10 November 2011

How do you start a jigsaw puzzle?

My daughter is nearly three years old. Her play school teacher told me that she was good at puzzles. I assumed that she meant any sort of jigsaw puzzle and so went and bought her a 300 piece pokeimon puzzle.

I assumed it wouldn't be a problem.

I realized that the type of puzzles the teacher had talked about are the ones especially designed for children.

Oops.

Not to worry.

I did the puzzle myself, then took bits out and ask my daughter to put them back in. I showed her how to turn the bits in her hand and then I showed her how to look for similar colors to see how two jigsaw pieces would fit together.

On subsequent occasions she'd empty the box of pieces on the floor, her signal that she wanted some attention and so I'd spend the first few minutes putting all the pieces puzzle side up.

And then, instead of starting with the frame, I'd find similar pieces, part of a face as an example and put them together. And then work outwards from there. And in the meantime I'd give her pieces to put in. I'd put the piece near where it fit in, usually oriented right way around. Sometimes she's get it wrong, but I'd show her and then she'd study it for a bit and either put it in or ask for my help. I then would show her how the piece went in and then take it out for her to do herself.

She's not nearly at the stage where she could put the whole thing together but she is progressing rapidly.

And I'm learning different ways to start a jigsaw puzzle.

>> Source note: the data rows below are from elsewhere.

| compound | space group | system | theory | remark | result |
|---|---|---|---|---|---|
| InTi₃N₂ | P6₃/mmc | neutral vacancy on the indium sublattice, In-rich | ML-r2SCAN meta-GGA | - | E_f 2.20 eV |
| Sc₂(TeO₃)₃ | Pnma | - | ML-r2SCAN meta-GGA | - | electron band mass 1.94 m_e |
| YScBO₂ | Fm3̄m | neutral vacancy on the oxygen sublattice, O-rich | ML-r2SCAN meta-GGA | - | E_f 6.47 eV |
| W | Pm-3n | dilute Bi solute | ML-r2SCAN meta-GGA | - | solution energy relative to the elemental solute 3.85 eV |
| AlBi₂RhSe₆ | C2/m | - | ML-HSE06 hybrid DFT | - | predicted band-gap energy 1.05 eV |
| I4/mmm MoSi₂(001) on top of R3̄ Zn₂SiO₄(123̄1̄), fit 2 | - | - | ML-r2SCAN+rVV10 | this method failed a lab check | W_sep 1.88 J m⁻² |
| amorphous Ca66Si21Se13 oxide | - | - | ML-r2SCAN+rVV10 | a learned potential made the glass | ΔE_form -3.03 eV atom⁻¹ |
| Tl₃Cr₂BiAs₆ | F222 | - | ML-r2SCAN+rVV10 | - | ω_p 2.25 eV |
| P6₃/m PrBr₃(101̄0) on top of P6₃/mmc InGaO₃(0001) | - | - | ML-r2SCAN+rVV10 | this method failed a lab check | W_sep 0.43 J m⁻² |
| TiMoTc2 | Fm-3m | - | ML-r2SCAN meta-GGA | - | shear modulus μ 127 GPa |
| Sc₂InSi₆Ni₆Ru₂ | R3̄ | - | ML-r2SCAN meta-GGA | - | bulk modulus K 171 GPa |
| P4/nmm InBi(001) on top of I4̄2d CuInS₂(101), fit 2 | - | - | ML-r2SCAN+rVV10 | this method failed a lab check | W_sep 0.40 J m⁻² |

It's kind of fun because each time I try to start of differently, and once I've flipped all the pieces right way up, then reflipped them right way up again after Elizabeth has walked through them all, then I let the first piece to catch my eye be my starting point.

Sometimes I try to proceed in a logical row by row or column by column manner reminiscent of eating a box of dad's oatmeal cookies one row at a time and at other times I focus on completing one well defined area of the jigsaw puzzle before moving on (either Doreimon or his friends).

The last thing I think of is starting with the straight edges and the frame.

It's kind of interesting because all the "frame" has are well defined edges. Jigsaw pieces with one flat edge are easy to locate and relatively easy to put together.

However, by looking for "well defined" other pieces, pieces with colors that stand our or other strong features, those pieces are just as good a starting point as working from the frame inwards. And it's kind of fun too.

Another interesting challenge is seeing how fast I can proceed. Sometimes Elizabeth gets bored. I'll often be nearly done with the puzzle when she decides that it is time to put the puzzle away.

She takes as much delight in taking the puzzle apart as she does in putting it together.

Aaagh.

Oh well.

I can always look for a new way to do the same puzzle.